* Task instructions *
Please print the entries below exactly, from the line with "Lu₂C₃N₆ in R32;" through the line with "wurtzite SiGe (space", including both of those lines and leaving out all others.

(Collected data entries)
ScCo₂Sn in P4/mmm; HSE06; density of states within about 0.4 eV of the Fermi energy 0.285 states/eV per atom; spin polarisation of the electronic states near the Fermi level 3.90 %; GH 68.47 GPa; Hill Young's modulus EH 152.2 GPa; second-order elastic constant C11 205.3 GPa; second-order elastic constant C12 34.80 GPa
Lu₂C₃N₆ in R32; HSE06; computed largest gap near EF 4.948 eV; computed electronic gap between occupied and empty levels 4.948 eV
MgZn₃SSe₃ in P3m1; PBEsol; computed smallest direct gap 1.543 eV
NpIr₂Si₂ in P4/nmm; LDA (remark: not the ground state); density of states within about 0.4 eV of the Fermi energy 1.730 states/eV per atom; spin polarisation of the electronic states near the Fermi level 68.81 %; max. atomic spin moment ms 3.285 Bohr magnetons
Mn2GaAl (space group Pmmm) by r2SCAN meta-GGA → density of states at the Fermi energy 0.479 states/eV per atom, mean Fermi velocity ⟨vF⟩ 4.886 10⁵ m/s, spin polarisation of the electronic states near the Fermi level -38.74 %, highest spin magnetic moment among all atomic sites 2.811 μ_B
CaCdO2 (space group P4/mmm) by r2SCAN+rVV10 (remark: doubtful: it includes the strain energy of another functional's geometry) → ΔEf -2.0 eV/atom
Li2HfMoO6 (space group R3), -1.5% uniaxial strain along [0001] by GGA-PBEsol → volume per atom 10 Å³ per atom
gold diantimonide (space group Fm-3m) by BLYP → volume per atom 29 Å³ per atom; vs experiment: volume = 24.57 Å³/atom (diffraction)
HfWN2 (space group P-6m2) by GGA-PBEsol → volume per atom 11 Å³ per atom
CdFeO2 (space group P4/mmm) by LAK → net magnetization 1.0 μ_B/atom
wurtzite SiGe (space group P63mc), +2% uniaxial strain along [1-100] by GGA-PBE → average transverse strain -0.316 %
GeSiO4 (space group C2), -3.6% biaxial strain in the (001) plane by rigid-ion Morse (force field) → volume per atom 16 Å³ per atom
AuAg2CuIn (space group R3m) by r2SCAN meta-GGA (remark: doubtful) → electronic DOS in a window of about ±0.2 eV centered on the Fermi energy 0.254 states/eV per atom
Pb3SnTi2O9 (space group Cmmm), at 1.5 GPa by GGA-PBEsol (remark: doubtful) → mh* (harmonic average over directions) 0.482 m_e
Co2AgP2O8 (space group P21/c) by PBE+U → unit-cell parameter a 5.025 Å, unit-cell parameter b 9.849 Å, c-axis lattice parameter 8.051 Å, lattice parameter β (conventional cell) 126.1 °
indium nitride (space group F-43m), +2% uniaxial strain along [111] by GGA-PBE → volume per atom 16 Å³ per atom; vs experiment: unstrained InN (P63mc): volume = 15.39 Å³/atom (diffraction)
Al3GaO6 (space group Cm), -4.5% biaxial strain in the (010) plane, other dimensions held by GGA-PBEsol (remark: without LO-TO splitting) → ω_max(Γ) 899 cm⁻¹
AuBiS2 (space group P-6m2) by r2SCAN meta-GGA → mh* (harmonic average over directions) 0.464 m_e
MoCr2Si6 (space group C222) by GGA-PBE → unit-cell parameter a 4.505 Å, unit-cell parameter b 7.755 Å, c-axis lattice parameter 6.440 Å, ρ 5.439 g/cc, average distance from each atom to its closest neighbor 2.481 Å
NbSnS2Se2 (space group P3m1) by r2SCAN+rVV10 → electronic DOS in a window of about ±0.2 eV centered on the Fermi energy 0.542 states/eV per atom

Simulation summary

When ilmenite NaSbO3(11-20) (R-3) (5.3 Å film) is calculated with r²SCAN, the mean nearest-neighbour (NN) spacing is 1.987 Å, the extent of the slab's atomic coordinates along the surface normal is 5.070 Å and the minimum interatomic distance is 1.855 Å.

| Formula | Space group | System | Functional | Remark | Result | measured |
|---|---|---|---|---|---|---|
| TaNbInC | P-3m1 | - | rev-vdW-DF2 | - | calculated energy band gap 0.0 eV | - |
| α-diarsenic triselenide | - | (010) biaxial strain, ε_∥ = +2.25%, ε_⊥ = 0 | r2SCAN+D3(BJ) | - | lowest zone-center optical phonon frequency (negative if imaginary) 18.25 1/cm | - |
| AgCuInGaTe4 | I-4 | - | hybrid DFT (HSE06) | - | calculated energy band gap 1.1 eV | - |
| CdMg3Ti8 | No. 12 | - | DFT (r2SCAN) | doubtful: the average over energy may be far from the value at the Fermi level itself, and can even change the other way | mean density of states in a window of roughly ±0.4 eV centred on E_F 0.639 states/eV per atom | - |
| Ga2AgCuO4 | No. 10 | - | DFT (PBEsol) | - | S-wave velocity of the polycrystalline material 2.844 km/s; Debye temperature (elastic) 422.3 K | - |
| TaVGe4 | No. 12 | pressure: 20 GPa | DFT (PBEsol) | - | lowest zone-center optical phonon frequency (negative if imaginary) 159.4 1/cm | - |
| Hg2Cd2Se3S | No. 5 | - | TPSS | doubtful: it includes the strain energy of another functional's geometry | enthalpy of formation -0.4 eV atom⁻¹ | - |
| NiSi | Pmmn | +3.38% shear strain between [001] and [010] | PET-OMat-S (machine-learned potential) | without LO-TO splitting | highest Γ-point phonon frequency 413 1/cm | NiSi (Pnma): highest zone-centre phonon = 398 cm⁻¹ (film, Raman scattering at room temperature) |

Calculations on AgCrSnCl6 (P312) with r2SCAN+U+rVV10 yield a CBM effective mass of 1.90 mₑ.
With r2SCAN+rVV10, we obtain for TlPdPaS3 (Cmcm) a CBM effective mass of 6.60 mₑ.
1. hydroxylated α-cristobalite SiO2(101) with 4.9 single silanols per nm², reaction O-HfBr3* + H2O + H2O → O-HfBr2(OH)* + HBr + H2O (co-reactant's ligand exchange; following O-H* + HfBr4 → O-HfBr3* + HBr; the grafted Hf is bonded to one O and one OH of the surface), 1.63 nm² cell: HSE06-D3(BJ)//r²SCAN+rVV10 (remark: r2SCAN+rVV10 missed its lab check on barriers; a lower path may exist; the products lie above the transition state; the saddle covers only part of the step) ΔE‡ (from the adsorbed state) 1.25 eV, apparent barrier referenced to separated reactants -0.50 eV, max(Ej − Ei) over all states i and later states j of the reaction path, including the desorbed state 2.07 eV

At the MACE-MPA-0 (machine-learned potential) level, a neutral Fe vacancy in epsilon carbide (Fe3C) (24-atom host supercell, C-rich regime) shows a formation energy of 2.02 eV.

DFT results

## clean Si(100)-p(2×2) with buckled dimers, etch step CH3Cl(g) → CH3 (on 1 Si) + Cl (on 1 Si) (CH3Cl breaking its C-Cl bond), surface unit cell of 1.18 nm²
transition-state theory on rev-vdW-DF2//r2SCAN+rVV10 results
remark: not checked against measurements
log10 of the reaction rate per free site (s⁻¹) from the gas at 1 Torr and 600 °C: 4.6
log10 k_ads→TS (s⁻¹) at 25 °C, adsorbed state as reactant: 10.8
log10 k_ads→TS (s⁻¹) at 250 °C, adsorbed state as reactant: 11.6
log10 k_ads→TS (s⁻¹) at 600 °C, adsorbed state as reactant: 12.1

Simulation summary

Crystal, Symmetry, measured, Theory, Formation energy [eV per atom]
Br1 Cl1 P1 Sc2, P3m1, -, r2SCAN+rVV10, -2.02
zirconium chromium germanide ZrCrGe, Pnma, -, DFT (r2SCAN), -0.58
CuPt-ordered InGaSb2, R3m, -, r2SCAN+rVV10, -0.18
copper zinc silicide Cu4ZnSi, Cmcm, -, DFT (r2SCAN), 0.01
SrCaGaSn, Amm2, -, DFT (r2SCAN), -0.67
Ba5Pt2Au intermetallic, Cmcm, -, DFT (r2SCAN), -0.68
MnRh3Pt12 intermetallic, P4/mmm, -, DFT (r2SCAN), -0.14
Ni2TiGe, Fm-3m, -, DFT (r2SCAN), -0.50
CaYZn2 intermetallic, P4/mmm, -, DFT (r2SCAN), -0.32
manganese oxide MnO2, P42/m, MnO2 (TiO2 type): formation enthalpy = -520 kJ/mol, r2SCAN+U, -1.81
C8H14O2N2, P-1, -, r2SCAN+rVV10, -0.32
calcium platinum germanide Ca8Pt2Ge, Cm, -, DFT (r2SCAN), -0.56
CuGa2O4, P4122, CuGa2O4 (Fd-3m): formation enthalpy = -1228 kJ/mol (298 K), r2SCAN+U, -1.76
copper nickel oxide Cu2NiO4, C2/m, -, r2SCAN+U, -0.76
magnesium vanadium oxide MgV8O20, Pm, -, r2SCAN+U+rVV10, -2.34
nickel iridium oxide NiIrO4, P2/c, -, r2SCAN+U, -0.96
Simulation summary

1. SiO2 zeolite TON with 9 bridging CF2 groups: PBE-D3 index of refraction 1.554, zero-frequency dielectric constant 3.92, theoretical density 2.29 g/cc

DFT results

With r²SCAN, we obtain for the (100) surface plane of Ir3Zn7 [C2/m] (d_slab = 13.3 Å) a DOS near EF (about ±0.2 eV) of 0.305 states/eV per atom.

Calculations on the (110) surface of MgHfZrAg [P4mm] (4.5 Å film) with LDA yield a DOS near EF (about ±0.2 eV) of 0.800 states/eV per atom.

Calculations on SrNiCu2Ga4 [R-3m] with SG4 yield a DOS near EF (about ±0.4 eV) of 0.368 states/eV per atom.

With r²SCAN, we obtain for the (110) surface plane of BaMgGe [P2_13] (d_slab = 15.3 Å) an E_vac − E_CBM of 2.10 eV.

Calculations on a Cd-on-Cu substitution (Cd_Cu) in MgCu2SnTe4 [P-42m] (25% Cd doping) with HSE yield a DOS near EF (about ±0.4 eV) of 0.171 states/eV per atom.

With GGA-PBEsol, we obtain for a slab model of the (0001) surface of MnPt2Ni9 (approx. thickness: 12 Å, orientation: {111} (parent cubic basis), substitution: Fe for outermost Ni) a net spin moment of 1.33 Bohr magnetons per atom.

With r²SCAN+rVV10, we obtain for Cu2CdSnSeTe3 [Cm] a calculated maximum gap around the Fermi energy of 0.430 eV and a calculated occupied-unoccupied gap of 0.113 eV.

Calculations on Hf8FeCoZn2 [I4/mmm] with LDA yield a net spin moment of 0.06 Bohr magnetons per atom.

Calculations on the (110) surface plane of GaAl2P3 [C222_1] (d_slab = 15.5 Å) with r²SCAN yield a surface energy σ of 1.70 J m⁻².

With r²SCAN, we obtain for a neutral Sb vacancy in SrPtSb [P-6m2] (24-atom cell) a DOS near EF (about ±0.4 eV) of 0.481 states/eV per atom.

With r²SCAN+rVV10, we obtain for a Hg-on-In substitution (Hg_In) (site 2 of 3) in tetragonal In2S3 (site fraction 1/16) (remark: doubtful) a total spin moment per cell of 0.118 μB and a max. atomic spin moment ms of 0.127 μB.

With r²SCAN, we obtain for the (100) surface plane of Au2Al [Pnma] (d_slab = 6.8 Å) (remark: doubtful: it includes the strain energy of another functional's geometry) a surface energy σ of 1.21 J m⁻².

DFT results

Within PBEsol, alpha-NaOH (Cmcm) (+3% biaxial strain in the (001) plane) is found to have an energy relative to the unstrained structure of 3.323 meV/atom and an average in-plane stress (σ$_{xx}$ + σ$_{yy}$)/2 (tensile > 0) of 1.763 GPa.
Mg$_2$HgIn$_2$Pb (Pm) ((010) in-plane biaxial strain of -2%) was studied in PBEsol (remark: doubtful), where its energy relative to the unstrained structure equals 4.693 meV/atom.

DFT results

[PBE+D3(BJ)] BiS2 (#12), +1% (001) biaxial strain: E(ε) − E(0) = 1.636 meV per atom, mean in-plane stress (negative in compression) = 1.172 GPa
[PBE] AlAsGaN (#25), ε_[100] = +1.5%, uniaxial: E(ε) − E(0) = 1.107 meV per atom, σ_uniaxial (tensile > 0) = 1.527 GPa
[PBEsol] shandite-type Pb2Pd3S2, ε_[11-20] = +2%, uniaxial: E(ε) − E(0) = 1.069 meV per atom, σ_uniaxial (tensile > 0) = 0.910 GPa
[PBE] ordered GaAs0.6Sb0.4 (#160), biaxially strained by +1% in the (0001) plane, cell otherwise fixed: E(ε) − E(0) = 1.851 meV per atom, mean in-plane stress (negative in compression) = 1.230 GPa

First-principles data

Formula, Symmetry, Method, Remark, Formation energy from the elements [eV per atom]
Ru2Al3, I4/mmm, optB86b-vdW, doubtful: it includes the strain energy of another functional's geometry, -0.66
SrMgHfTiO6, Pmmm, LAK, doubtful: it includes the strain energy of another functional's geometry, -3.21
Co6 Mo1 Si6, P6/mmm, PET-OMat-S (machine-learned potential), -, -0.46
InGaSe2, P63mc, PBE+D3(BJ), -, -0.50
SnPb3CGe3, Amm2, LAK, doubtful: it includes the strain energy of another functional's geometry, 0.63
S2 Se1 Zn3, Imm2, SevenNet-0 (machine-learned potential), -, -0.78
Ge1 S4 Sc2, I4̄m2, DFT-LDA, -, -1.56
Al4 Ga1 Tl3, R3̄m, MACE-MPA-0 (machine-learned potential), -, 0.27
Simulation summary

According to rev-vdW-DF2, the surface reaction CH$_2$CHCH$_2$* + O* ⟶ CH$_2$CHCH* + OH* on the Ru(0001) slab (remark: this method missed its lab check) has an activation barrier from reactants adsorbed at infinite separation of 1.46 eV.
At the r²SCAN+rVV10//rev-vdW-DF2 level, the reaction Al(N(CH3)2)3* + IrCl(CO)3* → Al(N(CH3)2)3Cl* + Ir(CO)3* on Al/Ir-terminated IrAl(110) (remark: the same calculation in rev-vdW-DF2 missed its lab check; a much lower path may exist) shows an activation barrier from reactants adsorbed at infinite separation of 1.24 eV.
According to r²SCAN+rVV10//rev-vdW-DF2, the reaction Mo(acac)* + H* → Mo* + Hacac* on Mo(110) (Hacac: acetylacetone (enol), acac: acetylacetonate) (remark: the same calculation in rev-vdW-DF2 missed its lab check; the barrier may be far too high, as the path may not begin at the reactant's lowest pose; only an estimate, as no saddle converged) has an activation barrier from reactants adsorbed at infinite separation of 1.50 eV.
According to rev-vdW-DF2, the reaction TiCl$_4$* + H* → TiCl$_3$* + HCl* on Al-terminated Al$_3$Ti(110) (remark: this method missed its lab check) has an activation barrier from reactants adsorbed at infinite separation of 1.89 eV.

Simulation summary

formula & symmetry & system & functional & result \\
\hline
SnCoEr & No. 62 & 119Sn Mössbauer spectrum & r²SCAN & δ(Sn) relative to CaSnO$_{3}$ or SnO$_{2}$ 1.61 mm/s; Sn quadrupole splitting -0.50 mm/s; zz component of the Sn electric-field-gradient tensor in its principal axis system 5.78 ×10²¹ V/m²; EFG asymmetry parameter η at the Sn site 0.52 \\
Rh$_{2}$Bi$_{5}$O$_{12}$ & No. 12 & - & r²SCAN & O 2p PDOS per atom integrated over occupied states 4.9; DOS-weighted average of E − E$_{F}$ over occupied O 2p states -3.65 eV \\
Zn$_{2}$CdK$_{3}$F$_{9}$ & No. 164 & - & r²SCAN & average Bader volume per K atom 18.8 Å^3; average Bader volume per Cd atom 13.4 Å^3; average Bader volume per Zn atom 8.3 Å^3; average Bader volume per F atom 14.3 Å^3 \\
IrMgLaO$_{6}$ & No. 149 & - & r²SCAN & avg. spin mag. moment per Ir (own + induced) 1.98 Bohr magnetons \\
Ru$_{2}$YAs$_{2}$ & No. 139 & - & r²SCAN & Y 4d PDOS per atom integrated over occupied states 2.0; DOS-weighted average of E − E$_{F}$ over occupied Y 4d states -3.07 eV; Ru 4d PDOS per atom integrated over occupied states 7.5; DOS-weighted average of E − E$_{F}$ over occupied Ru 4d states -2.92 eV; As 4s PDOS per atom integrated over occupied states 1.5; DOS-weighted average of E − E$_{F}$ over occupied As 4s states -12.76 eV \\
BaAsO$_{3}$ & No. 1 & - & r2SCAN shifted to the HSE06 gap & E$_{onset}$ (direct absorption, α = 1/μm) 5.13 eV; computed optical absorption onset relative to E$_{g}$ 0.20 eV; E$_{onset}$ (direct absorption, α = 10/μm) 5.34 eV; direct contribution to the absorption coefficient at 589 nm 0.00 per μm; theoretical maximum power conversion efficiency of a 0.5 μm thick solar cell from direct absorption 0.0 % \\
Cr$_{2}$W & No. 227 & - & r²SCAN & E$_{f}$ 0.27 eV atom⁻¹ \\
Al$_{3}$Rh$_{2}$V & No. 123 & - & r²SCAN & color coordinate L* 77; redness (a*) 0.00; yellowness (b*) 5; chroma in the CIE L*a*b* colour space 5 \\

* Response *
Lu₂C₃N₆ in R32; HSE06; computed largest gap near EF 4.948 eV; computed electronic gap between occupied and empty levels 4.948 eV
MgZn₃SSe₃ in P3m1; PBEsol; computed smallest direct gap 1.543 eV
NpIr₂Si₂ in P4/nmm; LDA (remark: not the ground state); density of states within about 0.4 eV of the Fermi energy 1.730 states/eV per atom; spin polarisation of the electronic states near the Fermi level 68.81 %; max. atomic spin moment ms 3.285 Bohr magnetons
Mn2GaAl (space group Pmmm) by r2SCAN meta-GGA → density of states at the Fermi energy 0.479 states/eV per atom, mean Fermi velocity ⟨vF⟩ 4.886 10⁵ m/s, spin polarisation of the electronic states near the Fermi level -38.74 %, highest spin magnetic moment among all atomic sites 2.811 μ_B
CaCdO2 (space group P4/mmm) by r2SCAN+rVV10 (remark: doubtful: it includes the strain energy of another functional's geometry) → ΔEf -2.0 eV/atom
Li2HfMoO6 (space group R3), -1.5% uniaxial strain along [0001] by GGA-PBEsol → volume per atom 10 Å³ per atom
gold diantimonide (space group Fm-3m) by BLYP → volume per atom 29 Å³ per atom; vs experiment: volume = 24.57 Å³/atom (diffraction)
HfWN2 (space group P-6m2) by GGA-PBEsol → volume per atom 11 Å³ per atom
CdFeO2 (space group P4/mmm) by LAK → net magnetization 1.0 μ_B/atom
wurtzite SiGe (space group P63mc), +2% uniaxial strain along [1-100] by GGA-PBE → average transverse strain -0.316 %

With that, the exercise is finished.